United saw broadcasting revenue drop from £46.9m for the same period last term to £28.4m, a fall of 39.4% while matchday revenue dipped from £33.7m to £30.9m. United Executive vice-chairman Ed Woodward put that down to a lack of Champions League football at Old Trafford after last season’s seventh-placed finish
Juts as worrying was the fact gat United’s debt rose by almost £24m in the space of three months, up from £356.6m to £380.5m. United claim that this is down to the strength of the US dollar.
Interestingly, despite all this big name signings this summer, United’s staff costs actually went down, supporting their claim three months ago that their wage bill will be lower after several big earners left the club and because they are not paying bonuses for involvement in Champions League football.
The future is still bright for the club off the pitch as the new Premier League rights deal will be worth £5.1 billion over three years from 2016 for live broadcasts in the United Kingdom alone.

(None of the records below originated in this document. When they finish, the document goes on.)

According to r2SCAN+rVV10, a GeYZn(10-14) slab in P6_3/mmc has a surface energy of 1.37 J/m2.

At the r²SCAN level, BaAg2 in Imma shows a calculated band gap of 0.00 eV.

At the r²SCAN level, a Cs4IrO5(1 0 1) slab in I4 (remark: perhaps lowered by a distortion) shows a surface energy of 0.24 J/m2.

According to Boltzmann equation in r2SCAN+rVV10, chalcopyrite As2BeGe has a share of the lattice thermal conductivity that is tunnelling between modes at 300 K by the Boltzmann equation in r2SCAN of 0.29 %, a ratio of the best direction's lattice thermal conductivity to the worst's at 300 K by the Boltzmann equation in r2SCAN of 1.04, a lattice thermal conductivity in its worst direction at 300 K by the Boltzmann equation in r2SCAN of 45.84 W/(m K), a mean width of the phonons, as a share of their frequency, at 300 K by the Boltzmann equation in r2SCAN of 0.25 % and a mean lattice thermal conductivity at 300 K by the Boltzmann equation in r2SCAN of 47.05 W/(m K).

At the r²SCAN level, CuGePSe in R3m shows a density of 5.02 g/cm³, an energy above competing phases of 23 meV/atom, a cohesive energy of 3.62 eV/atom and a states at Fermi level of 0.12 per eV per atom.

At the r²SCAN level, ZrNb2W in Fm-3m shows a density of 10.51 g/cm³, an energy above competing phases of 138 meV/atom, a cohesive energy of 6.54 eV/atom and a states at Fermi level of 1.41 per eV per atom.

According to strained cells' levels (r2SCAN, without spin-orbit coupling), P14Sr3 in P2_1/c has an electrons' deformation potential of 1.6 eV.

According to r²SCAN, a MnMoNb4(1 1 0) slab in P4/mmm (no spin) has a work function of 4.41 eV.

According to r2SCAN+rVV10, CaGaGeH in P3m1 has a net moment of 0.00 μB/atom.

According to r²SCAN, Li2Ba3Pb5 in P4/mbm has a volume of 32.4 Å³/atom.

At the r²SCAN level, Ca2LaN in R-3m shows a volume of 29.1 Å³/atom.

At the a photodiode's simulation (drift-diffusion, with HSE06's gap and AMSET on r2SCAN's bands) level, AlCNSi in P3m1 (remark: for evenly absorbed light, since the calculation absorbs none) shows a photodiode bandwidth of 43.46 GHz and a saturation current density of 17527.9 A/cm².

At the an independent-particle absorption spectrum (r2SCAN+rVV10, shifted to HSE06's gap) level, Ag2HgO4Si in Fmm2 shows a calculated height of the onset of absorption above the band gap of 0.40 eV, a birefringence at 589 nm of 0.158 and a refractive index at 589 nm of 2.18.

At the r²SCAN level, As2Ba2Sc in Ibam shows a net moment of 0.00 μB/atom.

At the r²SCAN level, Bi2MgTe4 in R-3m shows a density of 6.70 g/cm³, an energy above competing phases of 21 meV/atom and a cohesive energy of 2.67 eV/atom.

According to r2SCAN+rVV10, As4Ga4HgSe in Imm2 has a density of 6.04 g/cm³, an energy above competing phases of 16 meV/atom and a cohesive energy of 3.18 eV/atom.

At the r²SCAN level, Zn2TaN3 in Cmc21 shows a lattice thermal conductivity along a at 300 K by the Boltzmann equation in r2SCAN of 21.49 W/(m K), a lattice thermal conductivity along b at 300 K by the Boltzmann equation in r2SCAN of 22.03 W/(m K), a lattice thermal conductivity along c at 300 K by the Boltzmann equation in r2SCAN of 25.07 W/(m K), a free path beyond which half of the heat is carried at 300 K by the Boltzmann equation in r2SCAN of 122.8 nm, a mean lattice thermal conductivity with one isotope of each element at 300 K by the Boltzmann equation in r2SCAN of 23.90 W/(m K) and a share of the heat-carrying phonons' scattering that is by four-phonon collisions at 300 K by the Boltzmann equation in r2SCAN of 6.9 %.

Measurements on O2Te (amorphous) find an optical gap of 3.79 eV (bulk glass). According to rev-vdW-DF2, O2Te in P2_12_12_1 has a calculated band gap of 2.93 eV.

According to r²SCAN, the (321) surface of Mg5Ag3 in I4/mcm has a surface energy of 0.91 J/m2.

According to r2SCAN+rVV10, a Cs2Se3Sn(1 1 -2) slab in C2/m has a surface energy of 0.26 J/m2.

At the PBEsol, with HSE06's band energies level, MgS2Zn in Pna2_1 (carriers: electrons) shows an electron mobility from full matrix elements, along the best axis of 280 cm²/(V s), a weighted electron mobility, the mobility times the density-of-states mass to the power 3/2 of 32 cm²/(V s), a momentum relaxation time of electrons of 39 fs, a size of the Seebeck coefficient with 10¹⁸ electrons per cm³, by that model of 270 μV/K, an acoustic phonons' share of the electrons' resistance, to the nearest 5% of 5 % and an electrons' density-of-states mass on HSE06's bands of 0.24 mₑ.

According to r2SCAN, at 300 K with vibrations, Mn11Pd21 in P4/mmm has a volume at 300 K with vibrations by r2SCAN of 15.04 Å³ per atom.

Experimentally, Ba2O8Ti3 (phase not stated) has a density of 5.91 g/cm³. At the r²SCAN level, Ba2O8Ti3 in P4bm shows a density of 4.21 g/cm³, an energy above competing phases of 88 meV/atom and a cohesive energy of 6.46 eV/atom.

At the r2SCAN+rVV10 level, GeSc4Te3 in R3m shows a bulk modulus of 71 GPa.

According to r2SCAN+D4, Ho4Ir3 in R-3m has a density of 13.58 g/cm³, an energy above competing phases of -9 meV/atom and a states at Fermi level of 0.41 per eV per atom.

At the r²SCAN level, N3ScY2 in P-3m1 shows a lattice thermal conductivity along c at 300 K by the Boltzmann equation in r2SCAN of 11.27 W/(m K).

At the Eliashberg theory (on r2SCAN's linear response, with PBEsol's spin-orbit correction) level, Zr2SnN in P63/mmc shows a Sommerfeld coefficient γ in r2SCAN, with any correction for spin-orbit coupling of 6.22 mJ/(mol K²), a superconducting temperature by anisotropic Eliashberg theory in r2SCAN, with any correction for spin-orbit coupling of 2.4 K, an electron-phonon coupling λ of 0.53, a superconducting temperature by isotropic Eliashberg theory of 2.1 K, a London penetration depth without defects in r2SCAN, with any correction for spin-orbit coupling of 46 nm and a coherence length without defects in r2SCAN, with any correction for spin-orbit coupling of 279 nm.

At the r²SCAN level, a Ge2Hf2Zr(2 1 0) slab in P4/mbm shows a surface energy of 2.08 J/m2.

At the r²SCAN level, Cu7Li2Zn3 in Fmmm shows an energy of formation of -0.09 eV/atom.

According to r²SCAN, Ga2GeO7Sr2 in P2_1 has an electronic permittivity by r2SCAN of 3.09.

According to r²SCAN, a Cu3Au-type Ir3Pa(2 1 1) slab has a surface energy of 2.62 J/m2.

According to r2SCAN+rVV10, Ca3SnTe4 in P4/mmm has a density of 4.85 g/cm³, an energy above competing phases of 12 meV/atom and a cohesive energy of 4.02 eV/atom.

“The recently announced Premier League broadcasting rights package for 2016-19, representing an increase just over 70 percent, once again demonstrates that we are part of the top football league in the world” said Woodward.
“Notwithstanding no European football this season, our revenues remain strong and demonstrate the underlying strength of our business model, with commercial revenues up year over year. On the pitch, the team is well-positioned to challenge for a top-four finish in the Premier League.”
United announced record revenues of 433.2 million pounds for the last financial year and expect that to drop to between 385 and 395 million for the current year.